Blogs

Handling the Holiday Season scale

Written by David | Feb 6, 2023 4:24:52 PM

You either love it, or you hate it, but the period between Black Friday and Christmas will forever be the busiest time of the year for the e-commerce world. For our partners and their e-commerce managers, this often involves a huge rush to get tooling, such as Faslet's Size Me Up virtual assistant, up and running. For providers, such as ourselves, this normally means a huge spike in traffic. How do we handle doubling our traffic within a week, without any downtime or huge costs? Let’s break it down below. 

Observability

The most important thing when running a complex system is to make sure that your team is aware when something is wrong. It sounds simple, but too many tech companies don’t have automated error notifications that provide their team the observability required to respond quickly too errors. At Faslet, we receive slack notifications for every system error and automated high priority emails whenever the system isn’t responding. This ensures that we know the status of our system at any given moment.

Risk minimization

Although we trust our continuous deployment process and automated testing to make sure everything works, bugs happen, and things can randomly fail. We’re normally more than happy to release to production on a Friday evening, but in times of huge load such as the week running up to Black Friday, we tend to avoid releases in busier times. We’ll often finish a piece of work, and then release it a bit earlier the next morning when traffic is lower. This means on the off chance that something does go wrong, fewer end-users are impacted, and we can also enjoy our evenings. Work-life balance is very important!

Backend services

Now for the nitty, gritty, tech-stuff. Since day one, Faslet has used ECS, which is Amazon’s docker container service. This allows us to easily run our system in the cloud. Over time, we’ve split a single monolithic backend in ECS into AWS Lambdas (Cloud functions), with ECS acting as a gateway. Since Lambdas scale automatically, this is the right choice when you have a sharp increase in traffic. ECS, however, requires a bit more work. Right before Black Friday week, we ramped up the auto-scaling on our ECS cluster. And boy, was it needed! Our traffic doubled in that week from our previous peak. Because of the combination of a scaled up gateway and lambdas handling many calls, we barely noticed. Even on Black Friday itself, our response times were less than 200ms, and we noticed no service degradation at all.

A brief respite

As was always the plan, we’ve moved away from ECS and are now entirely running on Lambdas. We did this the week after Black Friday, to avoid affecting too many end users. Changing something this core to the architecture of your application is basically a guarantee for downtime, but we managed to keep it down to a few minutes early in the morning, minimizing the negative impact.
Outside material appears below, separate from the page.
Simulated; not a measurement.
{"formula": "ScNi3Al9", "space_group": "R32", "property": "electric field gradients and quadrupole couplings", "method": {"name": "r²SCAN", "program": "our DFT code", "known_error": "In our tests on 74 crystals, 83 quadrupole couplings of various elements lay typically 10% from the measured ones, and within 25% four times in five, though small ones can be far off."}, "notes": ["The gradients are for atoms at rest. Vzz is the tensor's principal value of largest size. A coupling is the size of eQVzz/h, for the isotope's tabulated quadrupole moment Q (Stone, IAEA, INDC(NDS)-0833, 2021). A site's number counts its element's sites in the structure's order.", "The gradient at Ni is less sure than the known error says. In our repeats of gradients over 0.3 × 10²¹ V/m² that passed our other checks, our DFT code's and VASP's sizes differed by over a quarter at 17 of 48 sites of Ni and 12 of 44 of Ir, against 4% of all others."], "caution": "Some of these results are doubtful; see the notes after them.", "values": {"sites": {"Sc": {"Vzz_1e21_V_per_m2": 0.38, "asymmetry": 0.0, "isotope": "45Sc", "quadrupole_coupling_size_MHz": 2.01, "highest_NQR_line_MHz": 0.43}, "Ni": {"Vzz_1e21_V_per_m2": 0.97, "asymmetry": 0.79, "isotope": "61Ni", "quadrupole_coupling_size_MHz": 3.79, "highest_NQR_line_MHz": 2.09}, "Al1": {"Vzz_1e21_V_per_m2": 0.53, "asymmetry": 0.0, "Vzz_axis": "along c", "isotope": "27Al", "quadrupole_coupling_size_MHz": 1.88, "highest_NQR_line_MHz": 0.563}, "Al2": {"Vzz_1e21_V_per_m2": 0.34, "asymmetry": 0.0, "Vzz_axis": "along c", "isotope": "27Al", "quadrupole_coupling_size_MHz": 1.2, "highest_NQR_line_MHz": 0.36}, "Al3": {"Vzz_1e21_V_per_m2": 1.58, "asymmetry": 0.0, "Vzz_axis": "along c", "isotope": "27Al", "quadrupole_coupling_size_MHz": 5.6, "highest_NQR_line_MHz": 1.68}, "Al4": {"Vzz_1e21_V_per_m2": -5.57, "asymmetry": 0.0, "Vzz_axis": "along c (towards a neighbouring Ni)", "isotope": "27Al", "quadrupole_coupling_size_MHz": 19.8, "highest_NQR_line_MHz": 5.93}, "Al5": {"Vzz_1e21_V_per_m2": 1.51, "asymmetry": 0.64, "Vzz_axis": "at right angles to c", "isotope": "27Al", "quadrupole_coupling_size_MHz": 5.36, "highest_NQR_line_MHz": 1.5}, "Al6": {"Vzz_1e21_V_per_m2": 3.4, "asymmetry": 0.05, "Vzz_axis": "along c", "isotope": "27Al", "quadrupole_coupling_size_MHz": 12.0, "highest_NQR_line_MHz": 3.61}}}, "structure": {"cell": {"a": 7.174, "c": 27.013}, "sites": [["Sc", "6c", 0, 0, 0.1669], ["Ni", "18f", 0, 0.6603, 0.4187], ["Al", "6c", 0, 0, 0.0532], ["Al", "6c", 0, 0, 0.2805], ["Al", "6c", 0, 0, 0.3888], ["Al", "9d", 0.6655, 0, 0], ["Al", "9e", 0.7856, 0, 0.5], ["Al", "18f", 0, 0.3334, 0.4355]], "relaxed_in": "r²SCAN", "starting_structure": "a guess, made by putting other elements into another crystal's structure, and relaxing or resizing it with learned potentials"}, "ground_state": {"method": "r²SCAN", "program": "our DFT code", "energy_above_hull_meV_per_atom": 0, "magnetic_order": "none"}, "notes_on_the_results": {"notes": ["By Löwdin's projections, Al3's p orbital along the axis of Vzz holds 0.70 electrons, and the two across it 0.79 each on average; Al4's p orbital along the axis of Vzz holds 0.89 electrons, and the two across it 0.59 each on average; Al6's p orbital along the axis of Vzz holds 0.65 electrons, and the two across it 0.84 each on average. These counts move charge from anions to cations, so they compare only between sites with like neighbours, and to about 0.03 electron. In our tests such counts followed large changes of a gradient, but not always those of about 10%.", "At Sc and Ni, a coarser mesh of k-points may change the gradient by up to a quarter, or by 0.04 × 10²¹ V/m² where it is small."]}, "run_times": {"this_property": ["Our DFT code, r²SCAN single point with electric field gradients, 2 runs (26 atoms): 16 s (196 k-points) and 19 s (245 k-points) on 16 vCPUs (AMD EPYC).", "Our DFT code, r²SCAN single point (26 atoms, 245 k-points): 27 s on 16 vCPUs (AMD EPYC).", "Together these used 17 vCPU-minutes."]}}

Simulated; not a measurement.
{"formula": "CrMn2B4", "space_group": "Immm", "property": "relaxed structure and formation energy", "method": {"name": "r²SCAN", "program": "dft", "known_error": "On magnetic metals in our tests, it missed measured formation enthalpies by 0.08 eV per atom and volumes by 2% on average. Its competing phases and elements may have used any of our builds. Put on one zero, their energies agreed within 0.13 meV per atom in nine of ten, but about one magnetic run in fifty ended in another state."}, "notes": ["A learned potential took the relaxation's first steps, and DFT finished it. No distortion of lower symmetry was looked for, except any that an order of spins or orbitals brings, so the crystal may be unstable against one.", "The hull is built from a list of measured and predicted phases of these elements, in the same method. Most of those were relaxed by a learned potential and then loosely by DFT, which in a few left the potential's cell as it was.", "In our tests the cohesive energies of 22 transition metals missed by 0.4 eV per atom on average, and a compound carries its elements' errors in proportion.", "The states at the Fermi level are averaged over about 0.1 eV.", "A label such as B1 counts that element's sites, in the structure's order.", "Our list of phases has no other structure of this formula, so none was compared.", "r²SCAN puts the magnetic metals Cr, Fe and Co too low in energy beside many of their compounds, so one that has been made can seem unstable, most of all where that element is among its competing phases. In our tests, the formation energies of CoSb, Co₂P, Zr₂Co, HfCo₂, FeGe, FeSi and Cr₃Si lay about 0.1 to 0.2 eV per atom above measured ones, but those of Pt's alloys with Cr or Fe (CrPt₃, FePt, FePt₃ and Fe₃Pt) lay about as far below.", "r²SCAN can give a metal moments that are too large, or that the real one lacks, and can choose the wrong order."], "structure": {"cell": {"a": 2.939, "b": 3.044, "c": 12.681}, "sites": [["Cr", "2a", 0, 0, 0], ["Mn", "4j", 0.5, 0, 0.186], ["B", "4i", 0, 0, 0.4331], ["B", "4j", 0.5, 0, 0.3593]], "relaxed_in": "r²SCAN", "before_relaxation": {"source": "a calculated one, made by putting other elements into a structure from the Materials Project or the Crystallography Open Database and relaxing it with the learned potential PET-OMat", "space_group": "Immm", "cell": {"a": 2.953, "b": 2.978, "c": 12.675}, "sites": [["Cr", "2a", 0, 0, 0], ["Mn", "4j", 0.5, 0, 0.1847], ["B", "4i", 0, 0, 0.4321], ["B", "4j", 0.5, 0, 0.3566]]}}, "values": {"formation_energy_eV_per_atom": -0.42, "energy_above_hull_meV_per_atom": 2, "cohesive_energy_eV_per_atom": 5.38, "band_gap_eV": 0.0, "states_at_fermi_level_per_eV_per_atom": 0.37, "unenhanced_sommerfeld_coefficient_mJ_per_K2_per_mol_of_atoms": 0.88, "density_g_per_cm3": 6.01, "volume_Å3_per_atom": 8.1, "magnetic_order": "ferrimagnetic", "kind_of_order_is_decided_in_this_method": true, "net_moment_μB_per_formula_unit": 3.49, "dimensions_of_bonding": 3, "is_polar": false, "nearest_neighbours_Å": {"B–B": 1.7, "Mn–B": 2.14, "Cr–B": 2.28}, "neighbours": {"Cr": "12 B (8 at 2.28 and 4 at 2.34 Å), 4 Mn at 2.78 Å and 4 Cr (2 at 2.94 and 2 at 3.04 Å)", "Mn": "7 B (2 at 2.14, 4 at 2.19 and 1 at 2.20 Å), 8 Mn (4 at 2.67, 2 at 2.94 and 2 at 3.04 Å) and 2 Cr at 2.78 Å", "B1": "3 B (1 at 1.70 and 2 at 1.74 Å), 2 Mn at 2.14 Å and 4 Cr at 2.28 Å", "B2": "2 B at 1.74 Å (115° apart), 5 Mn (4 at 2.19 and 1 at 2.20 Å) and 2 Cr at 2.34 Å"}, "lowest_mixture_of_other_formulas": [{"formula": "CrMnB3", "space_group": "Cmcm", "share_of_atoms": 0.714, "formation_energy_eV_per_atom": -0.403, "structure_is_from": "OQMD"}, {"formula": "MnB", "space_group": "Pnma", "share_of_atoms": 0.286, "formation_energy_eV_per_atom": -0.468, "structure_is_from": "the Materials Project"}], "energy_above_that_mixture_meV_per_atom": 2}, "notes_on_the_results": {"notes": ["The formation energy is relative to antiferromagnetic bcc Cr, antiferromagnetic δ-Mn (lower in r²SCAN than its usual form) and α-rhombohedral B.", "The relaxed crystal is itself among the listed phases, one built by analogy."]}, "run_times": {"relaxation_and_ground_state": ["The learned potential PET-OMat, first guess at the structure, which DFT may not use (7 atoms): 10 s on 4 vCPUs (AMD EPYC).", "r²SCAN single point, 22 runs: from 4 s (7 atoms, 160 k-points, spin-polarised) to 62 s (7 atoms, 1,600 k-points, spin-polarised) on 4 vCPUs, summing to 7.8 min.", "r²SCAN relaxation, 5 runs: from 16 s (7 atoms, 675 k-points, 7 steps) to 49 s (14 atoms, 405 k-points, spin-polarised, 8 steps) on 4 vCPUs, summing to 2.7 min.", "r²SCAN relaxation (7 atoms, 1,600 k-points, spin-polarised, 6 steps): 9 s on 16 vCPUs (AMD EPYC).", "r²SCAN single point with band energies (7 atoms, 1,600 k-points, bands at 626 k-points, spin-polarised): 29 s on 4 vCPUs (AMD EPYC 9R45).", "Together these used 47 vCPU-minutes."]}}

Now with only Lambdas left, we’re ready to scale our traffic ten fold!

Databases

As mentioned before, Faslet uses AWS Aurora Serverless for our primary database provider. The reason for that is that it’s faster, cheaper, more reliable and more scalable than something a small team can manage on their own. As such, we actually didn’t have to do anything. The database didn’t even need to scale to handle the ton of traffic we threw at it.

Conclusion

In summary, scaling is hard, but can be made easier by good practices, and smart technology choices. Make sure your team has good observability and knows the status of their services at any moment. Embrace CI/CD, but don’t take unnecessary risks, no one wants to fix random deployment failures at 6pm on Christmas Eve! Unless it’s a critical fix, wait until the next workday morning/week. Use tech that scales easily. If you can use cloud functions from the start, do it. Serverless databases are underutilized, and save a ton of maintenance overhead.